Hacker News new | ask | show | jobs
by scottLobster 986 days ago
Yeah, back in college I worked with a Biochemistry grad student on a group project that involved some coding (I was Computer Engineering). To iterate over a matrix, he used three nested loops with an if-statement to switch between rows and columns. Technically it worked but wildly inefficient, and he was proud of it...

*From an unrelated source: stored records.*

The numbers that follow are not calculations or measurements: all are machine-learned estimates of what the specified method would give. Some random noise has been added.

For a vacancy with four Sn on neighbouring lattice sites in silicon after capturing one Al atom in an interstitial position, we find the ML-estimated HSE06 interstitial binding energy (relative to the existing neutral cluster and a distant neutral interstitial, positive if bound) to be 2.37 eV.
In this work, the neutral-pair binding energy for the nearest-neighbour configuration of Mn at an interstitial site and substitutional Pd on the Sn site in rutile SnO2 at the ML-estimated HSE06 level is 3.42 eV.
For an extra Ni atom between lattice sites immediately neighbouring a single H atom replacing O in rutile TiO2, the pair binding energy (neutral charge states, negative if unbound) at the ML-estimated HSE06 level of theory is about 2.43 eV.
The ML-estimated r2SCAN functional places the energy of segregation (dopant at the optimal interface site minus dopant in the semiconductor) for interstitial Cr at the TiRh3/SiGe(110) interface (remark: an idealized interface) at about -1.3 eV.
Modelling one Sc atom in an interstitial position at the interface of Ge(001) with an overlayer of amorphous Sc0.9Si0.1O1.55 (remark: an idealized interface; a learned potential made the glass) with ML-estimated r2SCAN, one finds that the bulk-to-interface segregation energy is about -6.42 eV.
We consider substitutional F on the O site and a single As atom replacing O on neighbouring sites in θ-Al2O3, for which the ML-estimated HSE06 neutral-pair binding energy (positive when the pair is more stable than its separate neutral parts) is about 3.2 eV.
Here the interfacial work of separation (both surfaces relaxed, impurity retained by the one that binds it more strongly) for WSi-ended W5Si3-type W5Si3(110) coated with CoAl(110), with P at a coverage of 0.58 ML at the boundary (remark: this method has passed no lab check, and failed one on pairs that react) is given by ML-estimated r2SCAN+rVV10 as 2.6 J/m2.
We consider CuPd(110)/bixbyite-type In2O3(110) with 2.8 atoms of C per square nanometre between film and substrate (remark: not checked against measurements), for which the ML-estimated r2SCAN relaxed film-substrate work of separation is about 1.6 J/m2.
In the ML-estimated HSE06 description of the Hf interstitial attached to a vacancy whose nearest neighbours include one Zn in silicon (remark: all defects neutral), the incremental interstitial binding energy is 3.6 eV.
Modelling Sn substituting for Ge adjacent to interstitial B in germanium with ML-estimated HSE06, one finds that the pair dissociation energy (energy needed to split the neutral pair into isolated neutral defects) is 0.2 eV.
Checked the ML-estimated HSE06 binding energy (energy released when two neutral defects form a neutral pair) for GaP (F-43m) with the Al interstitial sitting right next to interstitial Au and got 1.4 eV.
The ML-estimated r2SCAN segregation energy per atom (most stable interface position minus a position inside the semiconductor) for Sb occupying one Si site at the junction of Zr2Si (relaxed from COD 2310931) and SiGe(001) (remark: an idealized interface) is -1.1 eV.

To his credit once I (as nicely as possible) showed him how to do it with two nested for-loops he clearly felt stupid and conceded the point. He was otherwise a very smart guy and good to work with, but goes to show how we can take our training for granted. Even freshman-level stuff goes over the heads of PhDs, and I'm sure the same would be true if I were to drop into a biochem lab.

2 comments

Similar story - a PI had written some code to from (row, column) indices of the upper triangle of a matrix (made somewhat tricky by excluding the main diagonal) to a linear index. He used a for loop to start from the beginning and count up for an O(n^2) algorithm - I was able to give him an O(1) constant time formula to do the same thing for a rather dramatic speedup.
I ended up needing this so often for graph processing, and for values which might be inexact if using floating point, that I saved the formula in a blog post. https://vladfeinberg.com/2020/03/07/subset-isomorphism.html

The formula can be "oblivious" to the final size of the matrix too, which is helpful if you're doing some sparse ML training on edges (e.g., GNNs).

During my masters thesis in a chemistry lab, I got a side task to look at a data analysis script and make it run faster. It was a "C/C++" code (i.e. procedural C-style code using C++ stdlib for convenience) that read a file line by line and then fed it to a slow processing function, then aggregated the results. It took over a day to run.

Without even looking at the processing function, which I considered some sciency science, I set up pthreads and mutexes on the result array and such to reap almost perfectly linear scaling. So far, so good.

Then I ran a profiler to see what was actually taking so long.

... Uh, why are you spending all this time copying strings back and forth?

Turns out they passed all strings by value. Sprinkling in a few const & here and there got a 1000-fold speedup or such. I felt pretty stupid for my multithreading antics after that.